NEW YORK - No surprise: Clowney is the Texans' man
The Houston Texans have a major need at quarterback.
In the end, it didn't matter.
They chose Jadeveon Clowney with the top overall pick in Thursday's NFL draft, deciding the defensive end was too rare a talent to pass up. He will join 2012 Defensive Player of the Year J.J. Watt to create one of the fiercest pass-rushing duos in the NFL on a defense led by a new coordinator in Romeo Crennel and a new coach in Bill O'Brien.
"Obviously when you talk about a creative mind like Romeo, his defenses historically and how he utilizes personnel, it really gives us an opportunity to get after the quarterback," Houston general manager Rick Smith said.
Watt called Clowney soon after he was drafted to welcome him to the team. Clowney is itching to play with Watt.
"I've been watching him since I was in college and to get to play beside him is going to make it even better for me, help me improve my game to where I want to be, take my game to the next level and I'm just looking forward to getting that knowledge from him," Clowney said.
Some questioned Clowney's work ethic during the weeks leading up to the draft. The Texans were not among those people.
"Did he play with his hair on fire every snap of the game? No, he didn't," Smith said. "But did we worry about his work ethic? Not at all. We think this guy will come in and ... work. This guy is motivated. He is extremely motivated. When you talk to him, he wants to be great."
Clowney knows about the criticism and is prepared to show everyone that he is a hard worker.
"I think I have a lot to prove to people," Clowney said. "That's what I'm looking forward to, proving a lot of people wrong."
Smith said the Texans were open to trading the pick, but no one offered them enough to give up the chance to select Clowney.
Clowney had 130 tackles, 24 sacks, 47 tackles for losses and 20 quarterback pressures in a three-year career at South Carolina. He also caused a school-record nine fumbles and deflected seven passes. The 21-year-old also set a South Carolina record with 13 sacks in 2012.
Now Houston has to figure out what it's going to do about the quarterback situation. The Texans traded Matt Schaub, their starter since 2007, in the offseason after a terrible year in which he was benched after six games. Case Keenum took over after that, but he wasn't the answer either and the Texans tied the worst record in franchise history at 2-14 after making their first two playoff appearances in the previous two seasons.
The Texans signed veteran Ryan Fitzpatrick in the offseason, but he probably isn't the long-term solution to their quarterback woes.

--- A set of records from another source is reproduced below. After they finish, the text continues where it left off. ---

Estimated by a model fitted to DFT

Crystal	Functional	Work of separation W_sep [J m-2]
MnPS3(001) covered by K3Sb(0001)	ML-predicted r²SCAN+rVV10	0.47
Cu2SnTe3(010) covered by NbSi2(0001)	ML-predicted r²SCAN+rVV10	1.54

Machine-learning estimates, not calculations

baddeleyite-type HfO2, Fe–vacancy defect pair (Fe(Hf)–V(O))
functional: estimated HSE06
binding energy of the complex (positive means attraction) for (Fe(Hf)–V(O))^{2-} from Fe(Hf)^{2-} + V(O)^{0}: 0.61 eV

Estimated by a model fitted to DFT

1. 4H-silicon carbide (space group P63mc), V(Si)-mediated H(Si) diffusion, charge state +1: ML-predicted DFT-r2SCAN migration barrier 4.06 eV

Houston passed on top quarterback prospects Louisville's Teddy Bridgewater, Blake Bortles of Central Florida and 2012 Heisman Trophy winner Johnny Manziel of Texas A&M in favor of Clowney.
Houston's next selection in the draft is the 33rd pick overall on Friday.
Clowney becomes the third No. 1 overall pick in Texans' history and the second straight defensive end they've taken with the top choice, joining 2002 top pick, quarterback David Carr and defensive end Mario Williams, who was chosen first in 2006.
Clowney is the first defensive player taken first overall since Williams, who now plays for Buffalo.
Smith said he'll play outside linebacker in Houston's 3-4 defensive scheme.
"He will start in the two-point stance," Smith said. "Any time we go into any kind of package, whether it's a third-down package or it's a package predicated on personnel, down and distance, all those things give Romeo the ability to have him put his hand in the dirt and go get the passer."
The 6-foot-5, 266-pound Clowney is open to whatever plan the Texans have for him.
"I feel like I can play either one," he said. "Standing up or playing down. I'm pretty athletic and I know I can play anywhere."
Players attending the NFL draft get to choose a song that will be played when they walk on stage after being selected.
It's a first for the league, which has a record 30 players at Radio City Music Hall.
Jadeveon Clowney greeted Commissioner Roger Goodell with "The Man" by Aloe Blacc.